Japanese image ocr errors

Question

Japanese image ocr errors

sasumay opened this issue 2 years ago · comments

sasumay commented 2 years ago

Please provide the following information to quickly locate the problem

System Environment：ubuntu 20.0.4
-Version：Paddle：2.3.0 PaddleOCR： 2.5.0.3
Command Code：
import cv2
from paddleocr import PaddleOCR
image = cv2.imread(img_path)
gray = cv2.cvtColor(image, cv2.COLOR_BGR2GRAY)
thresh = cv2.threshold(gray, 0, 255, cv2.THRESH_BINARY_INV + cv2.THRESH_OTSU)[1]
ocr = PaddleOCR(lang=lang, use_angle_cls=False)
result = ocr.ocr(thresh, det=True, cls=False)
Complete Error Message：
Japanese ocr is seen to have the following issues
1. Square brackets are not recognized,
2. 0s are recognized as Os
3. Case is different.
  Original tiff file is here - https://github.com/sasumay/paddle-test/blob/main/jpn_temp.tif?raw=true

Please see screen shot below of issue below comparing image and output

xiaoting · Answer 1 · Thu Jun 30 2022 17:30:49 GMT+0800 (China Standard Time)

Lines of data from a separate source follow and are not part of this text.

* Cu2GeSSe2 [Cmc21]: PET-MAD-S 1.6 (machine-learned potential) (remark: without LO-TO splitting) highest Γ-point phonon frequency 311 1/cm
* YTaN2O [Fmmm]: HSE computed band gap Eg 1.8 eV [experiment: YTaN2O (alloy, Pnma): band gap = 2.1 eV (diffuse reflectance)]
* Sn2BiTeSe3 [C2]: r²SCAN ρ 6.250 g/cm³, average distance from each atom to its closest neighbor 2.812 Å, a 14.30 Å, b 8.207 Å, unit cell dimension c 10.20 Å, angle β between the conventional lattice vectors a and c 133.9 °
* C8H8BrNSe2 [P21]: rVV10 (remark: doubtful) hole effective mass (harmonic mean over directions) 4.308 mₑ
* δ′-niobium nitride, -1.5% uniaxial strain along [11-20]: r²SCAN DOS within ~0.2 eV of EF 0.173 states/eV per atom, average Fermi velocity 4.546 10⁵ m/s, E(ε) − E(0) 3.908 meV per atom, uniaxial stress σ (positive in tension) -7.991 GPa
* ScGaAl2O6 [P-3m1]: DFT-LDA mean atomic volume 10 Å³/atom
* Sr3Ru2Se7 [I4/mmm]: PBEsol+SOC computed band gap Eg 0.0 eV
* BaAuSn [Pnma]: SG4 mean atomic volume 27 Å³/atom
* Ti5SSe8Te [P3m1]: PET-MAD-S 1.6 (machine-learned potential) (remark: doubtful: it includes the strain energy of another functional's geometry) ΔHf -1.3 eV atom⁻¹
* Nb6GaCo [Pm-3]: SCAN (remark: doubtful: it includes the strain energy of another functional's geometry) ΔHf -0.1 eV atom⁻¹
* Ti3WCoAl5 [P4mm]: GGA-PBEsol ΔHf -0.3 eV atom⁻¹
* C3H6N8 [P-1], at 2 GPa: BEEF-vdW mean atomic volume 9 Å³/atom [experiment: C3H6N8 (P-1) at ambient pressure: volume = 8.57 Å³/atom (150 K, diffraction)]
* Ba2AgAl [R3m]: HISS DOS within ~0.2 eV of EF 0.556 states/eV per atom, average Fermi velocity 3.501 10⁵ m/s
* NbRh2Zn [I4/mmm], +1.8% shear strain between [001] and [110]: GGA-PBEsol DOS within ~0.2 eV of EF 0.381 states/eV per atom, average Fermi velocity 5.667 10⁵ m/s, E(ε) − E(0) 1.605 meV per atom, shearing stress 1.977 GPa
* Y2Mn3CoSn4 [P-4m2]: PBEsol+DMFT max. long-lived d moment (PM state) 3.611 Bohr magnetons, largest unscreened (instantaneous) d-shell local moment 3.738 Bohr magnetons
* Ti3Pt12Cu [P4/mmm]: SevenNet-0 (machine-learned potential) stiffness matrix element C44 60.36 GPa, polycrystalline Poisson's ratio ν (Hill average) 0.393, polycrystalline longitudinal sound velocity 4.149 km s⁻¹, isotropic aggregate VS 1.740 km s⁻¹, elastic Debye temperature θD 235.9 K
* lanthanum titanium trioxide [Imma]: r²SCAN elastic Debye temperature θD 434.2 K
* LiMoPO [Pmma]: OFR2 (remark: doubtful: the cell isn't fully relaxed) mean atomic volume 14 Å³/atom
* V4IrNi3 [R-3m]: MACE-MPA-0 (machine-learned potential) min. optical phonon freq. at Γ (imag. as negative) -68.60 1/cm
* C12H8AgN5O3 [C2], at 2 GPa: r2SCAN+D3(BJ)-ATM CBM effective mass 2.01 mₑ
* Sr2Pd2Ag [Immm]: HSE mean atomic volume 25 Å³/atom
* CuV2O6 [P-1], -1.6% biaxial strain in the (001) plane: PET-OMat-S (machine-learned potential) E(ε) − E(0) 2.095 meV per atom, average in-plane normal stress (+ tensile, − compressive) -1.518 GPa
* BaSrTi2O6 [Pmm2]: SevenNet-l3i5+D3(BJ) (machine-learned potential) ΔHf -3.2 eV atom⁻¹
* Nb3B4 [Immm]: LAK DOS within ~0.2 eV of EF 0.271 states/eV per atom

Task: estimate the DFT-PBEsol result for delta-TiH2 (space group Fm-3m).
Answer: density of states within about 0.4 eV of the Fermi level 0.458 states/eV per atom, elastic constant C11 127.6 GPa, elastic constant C12 164.8 GPa and elastic constant C44 -13.63 GPa

In the lab, CdTiO3 (R-3) shows a longitudinal speed of sound of 6.49 km/s (ilmenite structure, polycrystal) and a transverse speed of sound of 3.23 km/s (ilmenite structure, polycrystal).
Q: What does DFT-PBEsol give for ilmenite-type cadmium titanate?
A: The elastic constant C33 is 214.2 GPa, the elastic constant C44 is 39.28 GPa, the Poisson's ratio (Hill average) is 0.357, the longitudinal speed of sound in a polycrystal is 6.360 km/s, the transverse speed of sound in a polycrystal is 2.996 km/s and the elastic Debye temperature is 441.2 K.

Q: What does DFT-PBEsol give for In3STe2 (space group P-3m1)?
A: The volume is 27 Å³/atom.

Q: What does DFT-PBEsol give for CuAu-ordered GaP0.5As0.5?
A: The volume is 21 Å³/atom.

Thanks for the feedback case, the Japanese recognition model is still being optimized.
PaddleOCR looks forward to the next version to solve your problem.

Le Viet Hung (Jack Ryan) · Answer 2 · Wed Aug 30 2023 18:05:11 GMT+0800 (China Standard Time)

@tink2123 Hello, Could you please share some information about:

Dataset is trained for Japanese language?
how to train the model ?
Thank you so much